WASHINGTON: The Biden administration is seeking ways to engage with Syrian rebel groups who ousted President Bashar al-Assad and is reaching out to partners in the region such as Turkey to help kick start informal diplomacy.
Speaking at a State Department briefing, spokesperson Matthew Miller said Washington had a number of ways of communicating with various groups, one of which Washington has designated a terrorist organisation.
"We have been engaging in those conversations over the past few days.
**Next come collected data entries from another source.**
- Pt3Se2 (R32, No. 155): ML-DFT (r2SCAN) plasma energy ħω_p 3.5 eV
- In0.9375Al0.0625As0.5625P0.4375/In0.3125Al0.6875As0.75Sb0.25 heterojunction (substrate: InP(110)): ML-HSE06 with spin–orbit coupling (remark: this method failed a lab check) electron barrier from In0.9375Al0.0625As0.5625P0.4375 into In0.3125Al0.6875As0.75Sb0.25 0.7 eV
- rhombohedral nickel(II) sulfide (11-20)/orthorhombic bismuth sulfide (100): ML-r2SCAN+rVV10 with HSE06 band edges (remark: this method failed a lab check) E_c − E_F at the interface 0.2 eV
- monolayer MoSSe (S side down) contacted by indium(001): ML-r2SCAN+rVV10 with HSE06 band edges (remark: this method failed a lab check) E_c − E_F at the interface 0.3 eV
- ordered MgSe0.5S0.5 (Pmc2_1, No. 26), vacancy on the Mg sublattice, in the growth that favours it most: ML-r2SCAN+rVV10 with HSE06 band edges (remark: further charges may be stable) midgap formation energy 1.9 eV
- ordered Na0.5Li2.5P(001) surface (P4/mmm, No. 123), from the bulk band edges: ML-r2SCAN+rVV10 E_vac − E_VBM 2.3 eV
- YAg/zinc selenide (001) stack: ML-DFT (r2SCAN) areal energy density of the interface -1.7 J m⁻²
- CuAl2ZnSe4 (Cm, No. 8): ML-r2SCAN+U and PBEsol+U ion-clamped dielectric constant 6.9
- titanium silicon carbide/germanium(001) stack: ML-r2SCAN with HSE06 band edges (remark: this method failed a lab check) E_c − E_F at the interface 0.5 eV
- amorphous S9Te91: ML-r2SCAN+rVV10 (remark: a learned potential made the glass) Young's modulus 19 GPa
- Zn3SeTe2 (Cc, No. 9), interstitial Se, in the growth that favours it most: ML-r2SCAN with HSE06 band edges (remark: further charges may be stable) midgap formation energy 2.5 eV
- ordered Ba0.5Sr0.5NaP (P-3m1, No. 164): ML-r2SCAN and r2SCAN+rVV10 ion-clamped dielectric constant 7.3
- Zr2TmNi2(001) surface (I4/mmm, No. 139): ML-DFT (r2SCAN) E_vac − E_F 3.5 eV
- PdSn3/H-terminated diamond(001) stack: ML-r2SCAN with HSE06 band edges (remark: this method failed a lab check) E_c − E_F at the interface 4.9 eV
- non-crystalline Zr-Si-O-N (cation ratio Zr:Si = 60:40, N/(N+O) = 0.4): ML-r2SCAN with HSE06's shift (remark: a learned potential made the glass; this method failed a lab check) estimated Tauc gap 3.6 eV
- amorphous SiO2/HfO2 with an oxide layer of 75% Ta and 25% Ag: ML-DFT (r2SCAN) (remark: a learned potential made the glass; this method failed a lab check; the HfO2 is largely crystalline) ΔV_T -0.50 V
- amorphous zirconia/crystalline Cr3Al interface, interfacial oxygen 4.5 nm⁻²: ML-DFT (r2SCAN) (remark: a learned potential made the glass) work of separation with slabs frozen at the interface geometry 2.8 J m⁻²
- Ca6Sc2Fe3Si20Ir9 (Pmmn, No. 59): ML-DFT (PBEsol) room-temperature resistivity 85 μΩ-cm
- crystalline Nb3AlN4 on amorphous HfO2 with 2 O/nm² between them: ML-DFT (r2SCAN) (remark: a learned potential made the glass) work of separation with slabs frozen at the interface geometry 4.0 J m⁻²
- C49 zirconium disilicide (001)/cubic indium antimonide (110): ML-r2SCAN+rVV10 with HSE06 band edges (remark: this method failed a lab check) E_c − E_F at the interface -0.3 eV
- LiY4Al3 (Im-3m): ML-DFT (r2SCAN) plasma energy ħω_p 2.5 eV
- LuBiS3 (C2/m): ML-DFT (r2SCAN) (remark: without LO-TO splitting) top zone-centre optical mode 306 1/cm
- amorphous Si61Mg20Ti12B7 oxide: ML-r2SCAN+rVV10 (remark: a learned potential made the glass) Young's modulus 73 GPa
- yttrium indium oxide/lanthanum aluminate heterojunction (substrate: PbTiO3(001)): an ML model of a dielectric-dependent hybrid with spin–orbit coupling (remark: this method failed a lab check) electron barrier from YInO3 into LaAlO3 0.4 eV
- Pt5IrAs3(031) surface (Imm2, No. 44): ML-BEEF-vdW, on RPBE's structures H adsorption energy (BEEF-vdW) -0.3 eV
- bilayer NiS: ML-r2SCAN+rVV10 (remark: this method failed a lab check) separation energy per unit area 0.45 J m⁻²
- Sc2Ge2O7 (P21/m): ML-DFT (r2SCAN) hole effective mass m_p* 4 m0
- Ni5Al6O14 (Cmmm, No. 65), interstitial O, in the growth that favours it most: ML-r2SCAN with HSE06 band edges (remark: further charges may be stable) midgap formation energy 3.4 eV
- Y3CoAuCu4Ga6(133) surface (F222, No. 22): ML-RPBE RPBE adsorption energy of C 2.5 eV
- ordered Hg0.25Zn0.75Se (P-43m, No. 215), vacancy on the Hg sublattice, in the growth that favours it most: ML-r2SCAN with HSE06 band edges (remark: further charges may be stable) midgap formation energy 1.3 eV
- CaCdCuSb2 (Pmm2, No. 25): ML-DFT (r2SCAN) heat of formation -0.5 eV atom⁻¹
- amorphous HfO2 on AlGaAs2: ML-r2SCAN with hybrid band edges (remark: a learned potential made the glass; this method failed a lab check) electron barrier from AlGaAs2 into HfO2 1.3 eV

Surrogate-model predictions for possibly hypothetical materials:

crystal	theory	remark	W_sep (unrelaxed) [J/m2]
AlCr/ZrO2	ML-r2SCAN	a learned potential made the glass	2.15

Properties predicted by machine learning

ML-r2SCAN+rVV10 gives the (210) surface of C10H14O3 (P21) an ionization energy of 5.72 eV.

an ML model of the study of adsorption in HSE06 (starting from r2SCAN's structures) predicts that a (001)-oriented surface of Ta4WGeNi2 (I4/mcm, tetragonal) has a DFT-HSE06 adsorption energy of atomic nitrogen of -2.93 eV.

ML-HSE06 gives a (100)-oriented surface of Tm2CaS4 (Pnma, orthorhombic) (from the bulk band edges) (remark: 4f levels left out) an ionization energy of 5.56 eV.

ML-HSE06 gives Ga2Zn2BaN4 (Cm, monoclinic) a static dielectric constant ε_0 of 17.2.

Properties predicted by machine learning for materials that may not exist.

Crystal, Method, Remark, Predicted E_g (without band tails) [eV]
a-Se52Ge37Ga11, ML-r2SCAN+D3, a learned potential made the glass, 1.6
Predictions of a model fitted to DFT for materials that may not exist.

When amorphous Sb47Al37Ti16 oxynitride with 20% N is calculated with ML-r²SCAN (remark: a learned potential made the glass), the formation energy is -2.1 eV/atom. When amorphous Ge<sub>0.47</sub>Si<sub>0.15</sub>Te<sub>0.13</sub>Se<sub>0.25</sub> is calculated with ML-r2SCAN+D3 (remark: a learned potential made the glass), the formation energy is 0.0 eV/atom. We ran ML-r²SCAN on amorphous As47La28Ti15Y10 oxide (remark: a learned potential made the glass) and found that its formation energy is -2.8 eV/atom. When amorphous Si<sub>0.65</sub>Ta<sub>0.29</sub>Ti<sub>0.06</sub>O<sub>2.145</sub> is calculated with ML-r²SCAN (remark: a learned potential made the glass), the formation energy is -2.9 eV/atom. We ran ML-r²SCAN on amorphous As oxynitride with 5% N (remark: a learned potential made the glass) and found that its formation energy is -1.7 eV/atom. When amorphous Ge<sub>0.18</sub>Sb<sub>0.25</sub>Te<sub>0.23</sub>Se<sub>0.34</sub> is calculated with ML-r2SCAN+D3 (remark: a learned potential made the glass), the formation energy is -0.1 eV/atom. We ran ML-r²SCAN on amorphous Si<sub>0.5</sub>Y<sub>0.26</sub>Ti<sub>0.24</sub>O<sub>1.87</sub> (remark: a learned potential made the glass) and found that its formation energy is -3.2 eV/atom. When amorphous Ge<sub>0.35</sub>As<sub>0.37</sub>S<sub>0.28</sub> is calculated with ML-r2SCAN+D3 (remark: a learned potential made the glass), the formation energy is 0.0 eV/atom.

Secretary himself has been engaged in conversations with countries that have influence inside Syria, and we'll continue to do that," Miller said.
US Hostage affairs envoy Roger Carstens was also in the region in Beirut as part of intensive efforts to locate Austin Tice, a US journalist captured in Syria 12 years ago.
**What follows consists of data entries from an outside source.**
# Learned estimates of DFT results for real and hypothetical materials

ML-r2SCAN+U run on Mg2(O3)(CrO4) (Pmn2_1) (remark: without LO-TO splitting) finished: ω_max(Γ) = 1129 cm-1
ML-r2SCAN+U+rVV10 run on Mn(S2)F2 (R3m) (remark: without LO-TO splitting) finished: ω_max(Γ) = 534 cm-1
ML-r2SCAN+rVV10 run on Sr8Bi5F19 (Cm) (remark: without LO-TO splitting) finished: ω_max(Γ) = 384 cm-1
ML-r2SCAN run on Mg3Si5GeAs10 (Imm2) (remark: without LO-TO splitting) finished: ω_max(Γ) = 422 cm-1
ML-r2SCAN run on ZrTa2C3 (Immm) (remark: without LO-TO splitting) finished: ω_max(Γ) = 662 cm-1
ML-r2SCANh run on Ba2Ge2As3P (C2) (remark: without LO-TO splitting) finished: ω_max(Γ) = 356 cm-1
ML-r2SCAN run on Mg2In2SeS4 (P-3m1) (remark: without LO-TO splitting) finished: ω_max(Γ) = 397 cm-1
ML-r2SCAN run on Zr4AlRuO8 (P1) (remark: without LO-TO splitting) finished: ω_max(Γ) = 694 cm-1
ML-r2SCAN run on Ti2GeIn (P2_1/m) (remark: without LO-TO splitting) finished: ω_max(Γ) = 301 cm-1
ML-PBEsol+U run on EuIr4In2Sn4 (I-42m) (remark: without LO-TO splitting) finished: ω_max(Γ) = 242 cm-1
ML-r2SCAN+rVV10 run on CoCH3PO3·H2O (P21) (remark: without LO-TO splitting) finished: ω_max(Γ) = 3575 cm-1
ML-r2SCAN+U run on CrV(PO4)2 (Pmn2_1) (remark: without LO-TO splitting) finished: ω_max(Γ) = 1203 cm-1
ML-r2SCAN+rVV10 run on SrThP2 (R-3m) (remark: without LO-TO splitting) finished: ω_max(Γ) = 281 cm-1
ML-r2SCAN run on Zr6Ti2Zn3Sn (Cm) (remark: without LO-TO splitting) finished: ω_max(Γ) = 242 cm-1
ML-r2SCANh run on Fr5Tl5Re2O12 (P3) (remark: without LO-TO splitting) finished: ω_max(Γ) = 881 cm-1
ML-r2SCAN run on SrGd2Al2O7 (I4/mmm) (remark: without LO-TO splitting) finished: ω_max(Γ) = 746 cm-1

ML-r2SCAN+rVV10 gives an I4/mmm Ba2ZnN2(101)/P2_12_12 Pd7Se4(010) junction (remark: this method failed a lab check) a work per unit area to separate the interface into two free surfaces of 1.78 J m⁻².
ML-r2SCAN+rVV10 gives a P6_3/mmc Ti2GaN(0001)/Pbcm PbO(100) junction (remark: this method failed a lab check) a work per unit area to separate the interface into two free surfaces of 1.49 J m⁻².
Neural-network predictions

ZrGe2O6 (C2/c); ML-DFT (r2SCAN) (remark: without LO-TO splitting); highest zone-center phonon 949 cm-1
W6Ga7 (R-3m, rhombohedral); ML-DFT (r2SCAN) (remark: without LO-TO splitting); highest zone-center phonon 287 cm-1
TaRhTe5 (Cmcm, orthorhombic); ML-r²SCAN+rVV10 (remark: without LO-TO splitting); highest zone-center phonon 224 cm-1
ThAu2P2 (P-3m1, trigonal); ML-DFT (r2SCAN) (remark: without LO-TO splitting); highest zone-center phonon 313 cm-1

Governments across the region as well as in the Western world are scrambling to forge new links with Syria's leading rebel faction Hayat Tahrir al-Sham (HTS), a group formerly allied with Al Qaeda and which is designated a terrorist organisation by the US, European Union, Turkey and the UN.
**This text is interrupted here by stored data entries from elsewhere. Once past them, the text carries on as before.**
Machine-learning estimates for real and hypothetical materials (not first-principles results):

Ba2BeAs2 (Cmc2_1) | ML-r²SCAN | ε_inf: 8.5
Rb3TeO4F (P-43m) | ML-PBEsol+U | ε(0): 6.41
InxGa1−xAs (x = 0.4375)/Zn0.6875Cd0.3125S0.625Se0.375 heterojunction grown on GaAs(001) | ML-HSE06 + SOC (remark: this method failed a lab check) | conduction band lineup (Zn0.6875Cd0.3125S0.625Se0.375 measured from In0.4375Ga0.5625As): 0.26 eV
non-crystalline Sn0.49In0.33Zr0.18O1.835 | ML-r²SCAN+rVV10 (remark: a learned potential made the glass) | mass density (ρ): 6.45 g/cc
Y4RhIn8 (Pmm2) | ML-r²SCAN | ΔHf: -0.59 eV per atom
ZrNCl monolayer/CuZn(110) | ML-r²SCAN+rVV10 with HSE06 band edges (remark: this method failed a lab check) | electron Schottky barrier: 0.26 eV
SrPd2Sb (Pnma), (201) surface | ML-r²SCAN | work function: 3.52 eV
zinc blende-type BAs(110) covered by Pb(111) | ML-r²SCAN+rVV10 (remark: this method failed a lab check) | interface separation energy: 0.86 J m-2
RbK(BH4)2 (R-3m) | ML-r²SCAN | CBM effective mass: 0.66 m_e
Ba5GeO12 (R3m) | ML-HSE06 | ε_inf: 3.14
B-type pentoxide-type Nb2O5(100) covered by CuAu(101) | ML-r²SCAN+rVV10 (remark: this method failed a lab check) | interface separation energy: 0.75 J m-2
bilayer AgC2PH2I | ML-r²SCAN+rVV10 (remark: this method failed a lab check) | separation energy per unit area: 0.252 J m-2
BaTi(AsO4)2 (C2/m), neutral oxygen monovacancy, O-rich growth conditions | ML-r²SCAN | formation enthalpy: 2.01 eV
VTc(111) [Pm-3m]/BAs(110) [F-43m] interface | ML-r²SCAN+rVV10 with HSE06 band edges (remark: this method failed a lab check) | electron Schottky barrier: 1.25 eV
In0.1875Al0.125Ga0.6875As0.125P0.875/AlAs1−xPx (x = 0.3125) heterojunction grown on GaAs(001) | ML-HSE06 + SOC (remark: this method failed a lab check) | valence band lineup (In0.1875Al0.125Ga0.6875As0.125P0.875 measured from AlAs0.6875P0.3125): 0.28 eV
AgCo2GaTe4 (I-42m), temperature: 300 | ML-r²SCAN | isotropic average of the lattice thermal conductivity tensor at 300 K without isotopic disorder (phonon Boltzmann equation, r2SCAN meta-GGA): 4.4 W m-1 K-1
Hf5Ge3 (P63/mcm) | ML-r²SCAN | direction-averaged coefficient of linear thermal expansion (CLTE) at 300 K: 7.9 ppm/K
SrTiO3(110) [Pm-3m] with a WSe2(0001) [P6_3/mmc] overlayer | ML-r²SCAN+rVV10 with HSE06 band edges | valence band lineup (WSe2 measured from SrTiO3): 2.07 eV
Hf3GeO8 (I-42m) | ML-HSE06 | ε_inf: 4.25
In2GeSe (I4_1/amd), neutral selenium monovacancy, Se-rich growth conditions | ML-r²SCAN+rVV10 | formation enthalpy: 2.46 eV
a-SiO2/a-HfO2 interface with P–C oxide interlayer (cation ratio 75:25) | ML-r²SCAN (remark: a learned potential made the glass; this method failed a lab check; the HfO2 is largely crystalline) | threshold voltage shift ΔVth: -0.558 V
Zr4Zn2O (Fd-3m) | ML-r²SCAN | estimated band-gap energy: 0.00 eV
Ta2B(001) [I4/mcm]/K2Te(111) [Fm-3m] interface, lattice match 3 | ML-r²SCAN+rVV10 with HSE06 band edges (remark: this method failed a lab check) | electron Schottky barrier: 0.04 eV
lead disulfide (I4/mcm) | ML-GW (G0W0@HSE06) | estimated band-gap energy: 0.72 eV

US Secretary of State Antony Blinken has been working the phones and speaking with regional leaders and has twice over the past four days spoken with Hakan Fidan, the foreign minister of Turkey, Miller said.
Turkey has troops on the ground in northwest Syria and provides support to some of the rebels who intend to take part, including the Syrian National Army (SNA) – though it considers HTS to be a terror group.
When asked if the United States was looking to engage with HTS leader Ahmed al-Sharaa, better known as Abu Mohammed al-Golani himself, Miller declined to say but he did not rule it out either.
"We believe we have the ability to communicate one way or the other, directly or indirectly, with all the relevant parties," Miller said.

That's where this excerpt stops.